As i am thinking about it right now, no immediate danger comes to my mind, but for first hearing, it just does not feel OK :)
Way in the past, when chemplayer has his videos on YouTube, i remember one mixing nitric and peroxide together. Also NurdRage made nitric acid by bubbling NO2 through 30% H2O2 - to improve the efficiency of the process in comparison to just water as absorption medium.
I personally tried it once when dissolving some stuff in nitric, and it worked pretty nicely in means of minimising NO2 fumes. But the H2O2 degraded quickly in the mixture, and thus it should be dosed frequently.
We abandoned this approach mainly due to cost of peroxide vs. nitric, and also due to increased volume of water in the soup because we could only search 30% H2O2 (nitric is 65% and have significant density). Also more paperwork with peroxide here, compared to nitric.
 
@Martijn and @orvi, thank-you for your responses. I managed to find some safety documentation in regards to concentrations, I've attached it. Orvi, I think you have a great point dilution of the solution using this process. Having to dilute the Nitric to less than 35%, plus the additional water from the peroxide means a lot of volume. I may test it out at the test-tube sized scale, but will stick with just straight nitric to make my electrolyte for my silver cell. When I get a chance to experiment, I'll update this post. Thank-you for your thoughts on it.

Elemental
 

Attachments

  • H2O2 Nitric Acid (NO3) with Hydrogen Peroxide Reaction Hazards.pdf
    218.6 KB · Views: 17
Maybe for process consideration it will be OK to start with plain concentrated nitric, and gradually add peroxide to "refresh" it - simultaneously diluting it with water from peroxide and creating bit more from peroxide reduction. This could be calculated pretty nicely I think. Silver is relatively calm in point of reaction with nitric, so slowly also concentrated stuff could be somewhat used... Should be tested tho. Maybe starting with 50 % stuff, then gradually adding H2O2 etc.
Just thoughts. If the safety side is given a green tick, then why not to try it out.

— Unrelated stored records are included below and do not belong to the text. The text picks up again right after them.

Calculated properties

DFT-r2SCAN run on YGaSiGe (P4/mmm), 2 + 2 superlattice finished: density = 5.660 g/cm³, mean distance to the nearest neighbour = 2.921 Å, lattice constant a = 4.251 Å, lattice constant c = 16.84 Å, mean distance from Ge to its 12 nearest neighbours = 3.042 Å, mean distance from Si to its 12 nearest neighbours = 2.953 Å
DFT-r2SCAN run on Ti4Sn2CP (P-3m1), 1 + 1 superlattice finished: density = 5.981 g/cm³, mean distance to the nearest neighbour = 2.438 Å, lattice constant a = 3.281 Å, lattice constant c = 14.05 Å, mean distance from P to its 6 nearest neighbours = 2.375 Å, mean distance from C to its 6 nearest neighbours = 2.180 Å
DFT-PBEsol run on In3GaTe2S2 (Pm) finished: density = 5.724 g/cm³, mean distance to the nearest neighbour = 2.558 Å, lattice constant a = 4.737 Å, lattice constant b = 4.130 Å, lattice constant c = 10.88 Å, β of the conventional cell = 90.31 °
DFT-PBEsol run on Ba2SnPbO6 (P4/mmm), 1 + 1 superlattice finished: formation energy = -2.02 eV/atom
PET-OMat-S (machine-learned potential) run on Pt3Rh3Mg4In2 (Pmma), 2 + 2 superlattice finished: volume = 16.2 Å³/atom
DFT-PBEsol run on CoRuCuAl2 (P4mm), 1 + 1 superlattice finished: volume = 12.2 Å³/atom
PET-MAD-S 1.6 (machine-learned potential) run on Lu2SbAs (R-3m) finished: elastic constant C44 = 67.15 GPa, highest zone-centre vibration of the computed cell = 175.7 cm⁻¹, Poisson's ratio (Hill average) = 0.208, longitudinal speed of sound in a polycrystal = 4.015 km/s, transverse speed of sound in a polycrystal = 2.439 km/s, elastic Debye temperature = 274.6 K
mTASK run on Ba4CuAuAs2 (P4/nmm), 2 + 2 superlattice (remark: doubtful) finished: mean electron effective mass = 0.19 m_e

Calculated properties

compound & space group & case & theory & remark & result \\
\hline
bixbyite Y2O3 & - & O_i–Hf_Y center & HSE06 hybrid DFT & - & metastable (+1/0) charge transition level above the VBM 2.31 eV; metastable (+1/0) charge transition level below the CBM 3.35 eV; metastable (0/−1) charge transition level above the VBM 1.38 eV; metastable (0/−1) charge transition level below the CBM 4.28 eV \\
V4SrO8 & C2/m, No. 12 & - & r2SCAN meta-GGA & - & enthalpy of formation -2.74 eV/atom \\
Cu2ZnSn0.25Ge0.75S4 & I-4, No. 82 & random mixed crystal & HSE06 hybrid DFT & - & bandgap calculated with spin–orbit coupling (SOC) 1.71 eV; calculated bowing constant of the band gap 0.21 eV \\
BiInPd2Ti2 & I-42d, No. 122 & (101) face, top layer Pd, then TiBi, Pd and TiIn, from the bulk band edges & HSE06 hybrid DFT & - & ionisation energy 4.36 eV \\
LaRu4P12 & Im-3 & (100) surface, ending in LaP4 over 4 P and, on the other side, ending in 4 P over 4 Ru & r2SCAN meta-GGA & - & avg. surface energy γ_s 1.37 J/m²; half the trace of the mean surface stress tensor (tensile positive) 0.0 N/m \\
Sr2BiV3O11 & P-1 & (100) surface, ending in half a plane of O over O, half a plane of O and V, from the bulk band edges & HSE06 hybrid DFT & - & ionisation energy 7.93 eV \\
Al2Se3 & Cc & N on Se's site, site 4a at 0.36 0.41 0.12, in the growth that favours it most & r²SCAN with HSE06 band edges & further charges may be stable & defect formation energy E^f for a mid-gap Fermi level 0.81 eV \\
rhombohedral BiI3 & R-3 & interstitial Li & r²SCAN+rVV10 with HSE06 band edges & further charges may be stable & PL band width W(300 K) for hole capture by the 0 state 0.45 eV \\
La4Ge3 & I-43d, No. 220 & (100) face, top layer Ge, then 2 La & r2SCAN meta-GGA & - & work function φ 3.63 eV \\
Cu2SiSeS2 & Imm2, No. 44 & F_Se & r²SCAN with HSE06 band edges & - & E_ZPL (hole capture, initial charge 0) 0.89 eV; lattice reorganization energy λ (h⁺ capture, initial q = 0) 0.17 eV; mean phonon energy E_ph for capture of a hole by the 0 charge state 29 meV; lower bound on the HR factor for hole capture at charge 0 5.9; classical hole capture barrier from the configuration coordinate diagram (initial charge 0) 0.77 eV; luminescence band maximum for radiative capture of a hole by the defect with charge 0 0.72 eV \\
Ca4GeN4 & P21/c & (001) surface, ending in Ca over N & r2SCAN meta-GGA & - & Δz of surface Ca (positive away from the slab center) -0.21 angstrom \\
CaCu5-type Cu5Sr & P6/mmm, No. 191 & neutral V_Cu, 2c position, (x, y, z) = (1/3, 2/3, 0), copper-rich regime & r2SCAN meta-GGA & - & ΔE_f 0.69 eV \\
Mo3BaO10 & P21/c, No. 14 & Cl_O, on the 4e position, fractional coordinates 0.43, 0.64, 0.92 & r²SCAN with HSE06 band edges & further charges may be stable & E_ZPL (hole capture, initial charge 0) 3.16 eV; lattice reorganization energy λ (h⁺ capture, initial q = 0) 0.87 eV; mean phonon energy E_ph for capture of a hole by the 0 charge state 71 meV; lower bound on the HR factor for hole capture at charge 0 12.2; classical hole capture barrier from the configuration coordinate diagram (initial charge 0) 1.51 eV; luminescence band maximum for radiative capture of a hole by the defect with charge 0 2.29 eV \\
2H-MoS2 & P63/mmc, No. 194 & N_S–C_S center & HSE06 hybrid DFT & shallow levels aren't counted & most favorable charge state for all E_F from VBM to CBM -1 e \\
Zr3Sn2Se8 & C2/m & Al on Zr's site, site 2a at 0 0 0, in the growth that favours it most & r²SCAN+rVV10 with HSE06 band edges & - & E_form at the VBM (q = 0) 0.61 eV; E_form at the VBM (q = -1) 0.61 eV \\
β-Sr2SiO4 & - & Fe_Sr, on the 4e position, fractional coordinates 0.31, 0.16, 0.08 & HSE06 hybrid DFT & - & (−1/−2) charge transition level above the VBM 5.92 eV; (−1/−2) charge transition level below the CBM 0.42 eV \\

EDIT: based on later findings, this assumption was clearly wrong and potentially very dangerous. Should not be attempted.
 
Last edited:
1642455324049.png
In addition to previously posted SOLVAY pdf, this is original reference from 30s. Good times, when experiments were very nicely and closely described :)
Shortly said, mixtures above cca 35% of nitric and 30% H2O2 tend to decompose spontaneously, reaction setting up on its own even at room temperature. If concentrations are higher, mixtures undergo violent runaway reactions.
Authors also measured the conductivities of these mixtures and found out that conductivity of such mixtures decrease significantly. This could tell that some peroxide-type compound could be generated in process, which is of low conductivity (typical for weakly ionizing compounds). Or other unknown species.
And in this chemistry, espetially with larger quantities, i would not stand a chance creating "unknown possible short lived peroxides" on large scale with plenty of oxidizers in the mixture.
Guys said that when concentrated mixture boiled out, it could ignite the cupboard - very nice to occur when refining in the DIY garage fume hood :D

When dosed continuously (maybe via some nice peristaltic pump or addition funnel) it should work safe (my opinion). As long as the concentration of peroxide did not rise up.
Also watching the fumes could give you good view of what is going on - more brown NO2 = less re-oxidation of the NOx-es is happening = less peroxide inside :)
 

Attachments

  • HNO3+H2O2 mixtures stability.pdf
    430.6 KB · Views: 12
I can’t honestly see any advantage to this in a silver cell as fumes are of very little consequence, the biggest problem is the fouling of your electrolyte with too much base metal in your solution that can be remedied by adding nitric to your existing electrolyte and dissolving more silver, I did this as I mainly ran sterling with gold plated jewelry which was melted into bars and put into the cell to recover the gold from the slimes the fine silver recovered was a bonus.
 
@nickvc, the type of cell you're describing is what was recommended to me to run instead of doing a full dissolve with nitric and then then plate on copper for my sterling silver refining. This should hopefully cut down on my nitric usage considerably. I'm currently building a new framework for a three/four liter Moebius silver cell and hope to test it out this spring. I just purchased a new 750gram steel split mold for casting anode bars.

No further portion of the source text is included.